Slow Horses is from UK and Australia-based producer See-Saw Films and is the first instalment of the Slough House novel series written by Mick Herron, which was first published in 2010.
The novels focus on Jackson Lamb (played by Oldman), a brilliant but irascible leader of a group of spies who end up in Slough House after committing career-ending mistakes. Slow Horses revolves around the kidnapping of a man who is then threatened with being beheaded live on the the internet.
Will Smith (Veep) is attached to write and exec produce alongside Yost, who reportedly signed an overall deal with Apple earlier this year and has worked on shows including FX’s The Americans. Oldman, meanwhile, has starred in movies including The Dark Knight and Hannibal, as well as The Laundromat for Netflix and Winston Churchill epic Darkest Hour.

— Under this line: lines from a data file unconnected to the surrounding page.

Crystal record: Cd5HgTe6 (P-3m1)

This crystal was derived from Cd5HgS6 (P-3m1; itself made from CdS by substitution) by replacing S by Te.

How was it computed?
The geometry is from PBEsol (VASP, 450 eV cutoff) under symmetry constraints. Values from the machine-learned potential MACE-MPA-0 follow a separate relaxation.

Computing times, on virtual CPUs of a shared server
Method | k-points | One run
PBEsol (VASP) | 8×8×2 | 6.4 min on 1 CPU
MACE-MPA-0 | n/a | under 1 s on 1 CPU
One run is the wall time to compute the 12-atom cell from scratch, at fixed geometry with those k-points, plus any analysis of its bands, orbitals and charges, which differs between methods.

A machine-learned potential finds that this structure, once disturbed, distorts and gains at least 85 meV per atom. The density of states is a broadened average over interpolated bands, and can be 20% or more from the value at the Fermi level itself.

Where are the atoms?
{"space_group": "P-3m1 (No. 164)", "abc_angstrom": [4.237, 4.237, 20.907], "angles": [90, 90, 120], "sites": [["Te", "2d", 0.6667, 0.3333, 0.0849], ["Te", "2c", 0, 0, 0.2505], ["Te", "2d", 0.3333, 0.6667, 0.4168], ["Cd", "2d", 0.3333, 0.6667, 0.1671], ["Cd", "2d", 0.6667, 0.3333, 0.334], ["Cd", "1b", 0, 0, 0.5], ["Hg", "1a", 0, 0, 0]]}

What does the calculation predict?
Property | Method and value
Formation energy (eV/atom) | PBEsol gives −0.222, MACE-MPA-0 gives −0.266
Volume per atom (Å³) | PBEsol gives 27.08, MACE-MPA-0 gives 29.11
Density of states within 0.4 eV of E_F (states/eV per atom) | PBEsol gives 0.37

It has no band gap in PBEsol, and the states at the Fermi level are mainly Te p. With 11×11×3 k-points in place of 8×8×2, PBEsol gives a density of states within 0.4 eV of E_F of 0.40 states/eV per atom.

What is known of its stability?
At 0 K, MACE-MPA-0 finds it unstable, with imaginary vibration at the zone centre (down to 35i cm⁻¹).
Monoclinic TiVSn2S8 from first principles

The starting structure is that of SnS2 (P-3m1), with 1/4 of the Sn replaced by V and 1/4 of the Sn replaced by Ti in one ordered arrangement.

The geometry is from r2SCAN+D3(BJ) (our DFT code, 500 eV cutoff) under symmetry constraints. Single-point runs followed with TM (VASP). Values from rVV10 (our DFT code) follow a separate relaxation.

Computing times, on virtual CPUs of a shared AMD EPYC server
Method | k-points | One run
r2SCAN+D3(BJ) (our DFT code) | 6×5×5 | 97 s on 2 CPUs
r2SCAN+D3(BJ) (VASP) | 6×5×5 | not given
rVV10 (our DFT code) | 6×5×5 | 94 s on 1 CPU
r2SCAN (our DFT code) | 6×5×5 | 74 s on 2 CPUs
TM (VASP) | 6×5×5 | not given
HSE06+D3(BJ) (our DFT code) | 6×5×5 | 87 s on 8 CPUs
PBEsol+DMFT (w2dynamics) | 6×6×6 | not given
One run is the wall time to compute the 12-atom cell from scratch, at fixed geometry with those k-points, plus any analysis of its bands, orbitals and charges, which differs between methods. DMFT's k-points and times are for primitive cells, which can have fewer atoms, and one run covers its bands and all the iterations of its loop.

r2SCAN+D3(BJ) tends to overstate a metal's moments. The formation energy's elemental references include the S8 molecule. TM is Tao and Mo's meta-GGA, which comes from an expansion of the density matrix. The density of states is a broadened average over interpolated bands, and can be 20% or more from the value at the Fermi level itself. The spins were started parallel, and another order may lie lower.

The crystal is monoclinic (P2/m). Its primitive cell in extended XYZ format, in Å:
12
Lattice="5.7124 0 0.0343 0 7.0223 0 0.0422 0 6.2322" pbc="T T T"
S 4.338 0 4.308
S 1.421 1.724 5.282
S 4.301 3.511 4.271
S 1.421 5.298 5.282
S 4.333 1.724 0.984
S 1.454 3.511 1.995
S 4.333 5.298 0.984
S 1.416 0 1.959
Ti 0 3.511 0
V 0 0 0
Sn 0.021 1.756 3.116
Sn 0.021 5.266 3.116

Formation energy (eV/atom): r2SCAN+D3(BJ) gives −0.885, rVV10 gives −0.777
Spin moment per atom (μB): r2SCAN+D3(BJ) gives 0.09, rVV10 gives 0.06, TM gives 0.08
Volume per atom (Å³): r2SCAN+D3(BJ) gives 20.83, rVV10 gives 21.31
Bulk modulus (GPa): rVV10 gives 42
Density of states within 0.4 eV of E_F (states/eV per atom): r2SCAN+D3(BJ) gives 0.27, rVV10 gives 0.40, TM gives 0.33

It has no band gap in r2SCAN+D3(BJ), and the states at the Fermi level are mainly S p and V d. Dynamical mean-field theory (PBEsol+DMFT in w2dynamics; U = 3.7 eV and J = 0.57 eV on Ti d; U = 4.9 eV and J = 0.64 eV on V d; a static U of 3 eV on S p) describes the paramagnet at 600 K. Such results depend on U and J, and some true Mott insulators stay metals. The paramagnet is a Fermi liquid. It has a mass enhancement of 1.7 and unscreened d moments of up to 0.9 μB.

At 0 K, rVV10 finds it unstable, with imaginary vibration at the zone centre (down to 167i cm⁻¹).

See-saw’s Jamie Laurenson, Hakan Kousetta, Iain Canning and Emile Sherman are attached as executive producers along with US producers Gail Mutrux and Douglas Urbanski.
The show has been ordered by former Channel 4 content chief Hunt, who heads up Apple’s creative director for Europe worldwide video, alongside worldwide video chiefs Zack Van Amburg and Jamie Erlicht.
Apple launched its TV service to mixed reviews at the start of November, with four of its headline original drama series already extended into second seasons.
See, For All Mankind and Dickinson have all been renewed for second seasons, with The Morning Show receiving a two-season commission from the outset. Other shows on the streamer’s slate include an adaptation of Gregory David Robert’s novel Shantaram, marking the streamer’s first international order.
See-Saw, meanwhile, has been behind Jane Campion’s Top Of The Lake and the recent short-form series State Of The Union, starring Chris O’Dowd and Rosamund Pike. An adaptation of The North Water, starring Colin Farrell, is also in the works for BBC Two, while the company launched a new production outfit with Australian director Garth Davis earlier this month.